Nor is it just these parochial interests that watered down the idea that also will try to sabotage the finished product. Prepare to hear local officials carp about how the increase makes it more difficult to raise local sales taxes – although this makes the assumption that government spending desires will outpace current economic growth, the latter of which across the board ought to increase in rate as a result of the deal. The key here is that “desires” are not the same as genuine “needs,” but assuredly many politicians at the local level will obfuscate on that point as they see this move as a threat reducing their abilities to acquire more power and privilege.

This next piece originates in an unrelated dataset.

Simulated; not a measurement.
{"formula": "ZnZrN2", "space_group": "P3m1", "property": "elastic stiffness", "method": {"name": "r²SCAN, from the stresses under strains of about 1% with the atoms relaxed, at 0 K", "program": "dft", "known_error": "In our tests of r²SCAN on semiconductors and insulators without moments, the bulk modulus was typically 6% from the measured one (167 crystals), and the shear modulus 4%, mostly too high (57)."}, "notes": ["The constants are the independent ones, in Voigt's notation, with x along a and y in the plane of a and b.", "The first three moduli are a polycrystal's, as Hill's means of Reuss's and Voigt's bounds, and they give the sound speeds and the Debye temperature. The hydrostatic bulk modulus is a single crystal's, in the limit of zero pressure. The minimum conductivity is Cahill's estimate of what vibrations alone would carry in the same solid fully disordered, at high temperature, and isn't the crystal's.", "An elastically stable crystal can still have unstable vibrations.", "The remaining notes are on the crystal's structure and ground state.", "The gap in r²SCAN is typically 20 to 30% too narrow, by our tests."], "values": {"bulk_modulus_GPa": 193, "shear_modulus_GPa": 88.9, "young_modulus_GPa": 231, "poisson_ratio": 0.3, "elastically_stable": true, "elastic_constants_GPa": {"C11": 364, "C12": 137, "C13": 93.7, "C33": 361, "C44": 55.5, "C14": 5.8}, "density_g_per_cm3": 6.24, "hydrostatic_bulk_modulus_GPa": 193, "bulk_modulus_bounds_GPa": [193, 193], "shear_modulus_bounds_GPa": [81.9, 95.9], "universal_anisotropy_index": 0.86, "bulk_over_shear_modulus": 2.17, "young_moduli_along_x_y_z_GPa": [301, 301, 326], "linear_compressibilities_along_x_y_z_per_TPa": [1.64, 1.64, 1.92], "longitudinal_sound_speed_km_per_s": 7.06, "transverse_sound_speed_km_per_s": 3.77, "mean_sound_speed_km_per_s": 4.22, "debye_temperature_K": 544, "minimum_lattice_thermal_conductivity_W_per_m_K": 1.5}, "structure": {"cell": {"a": 3.279, "c": 5.275}, "sites": [["Zn", "1a", 0, 0, 0], ["Zr", "1b", "1/3", "2/3", 0.448], ["N", "1a", 0, 0, 0.6332], ["N", "1c", "2/3", "1/3", 0.1899]], "relaxed_in": "r²SCAN", "starting_structure": "a calculated one from the Materials Project"}, "ground_state": {"method": "r²SCAN", "program": "dft", "energy_above_hull_meV_per_atom": 0, "magnetic_order": "none"}, "run_times": {"this_property": ["r²SCAN relaxation in a fixed cell for the elastic constants, 5 runs (4 atoms, 450 k-points): from 4 s (2 steps) to 19 s (5 steps) on 4 vCPUs (AMD EPYC), summing to 73 s."]}}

Other ways to stir the political pot against the change exist. For example, even though the rebate offer for low-income persons is substantial – at the maximum income level it assumes 80 percent of all spending occurs in ways to which the additional sales tax would apply at present, not even counting the old rate also now applied to new services so it’s a pretty fair argument that lower income individuals actually will profit with the rebates – there are those who will ignore the data and math and rail against the swap in order to fulfill a political agenda. No sooner had the details emerged than a proclaimed Democrat candidate for governor in two-and-a-half years, state Rep. John Bel Edwards, began populist demagoguery against the plan with the claim it would disproportionately hurt the poor if not a majority of the state’s people and businesses, despite the evidence otherwise.
Other issues cloud the picture. Left uncertain until the legislation gets introduced are issues such as how prominently does online sales tax take play, or whether the state’s Earned Income Tax Credit will continue. Yet clearly one interest disadvantaged under the plan are smokers, where the majority likely would oppose the whole thing on that basis alone.
And, there will be those interests that, because of the elimination of around 200 exemptions and restructuring of others, that will turn out to be net immediate losers. Even though over the long haul as a result of increased growth they may do better, human psychology makes people prone to fixate on the short run, overestimating those costs and benefits while underestimating those in the long run.
This will be the greatest challenge the Jindal Administration faces, the multitude of different rank-orderings of preferences people have in their economic lives, which threatens to stop this kind of change that requires supermajority support. Some businessman might be perfectly happy that 199 exemptions are going away, but he benefits from one in particular also on the chopping block that he feels he can’t operate without. A single mother might wonder why she just can’t stay under the old system where she doesn’t have to file anything, except maybe the federal and state EITC requests if she works, and not pay extra sales tax, to now having to pay and then file to get that reimbursement.
It’s change that could die from a thousand small cuts, with ideological opponents who see government primarily as a vehicle for wealth redistribution to favored interests rather than as an agent to assist people in cultivating and pursuing talents and tasks that benefit themselves and society itching to whip into a frenzy a mob wishing to inflict those slashes on the infant in the cradle. It could have been set up more effectively, and may be altered before becoming legislation, but in this form it seems to be the hand Jindal wants to play. For the state’s sake and future, he needs to play it well.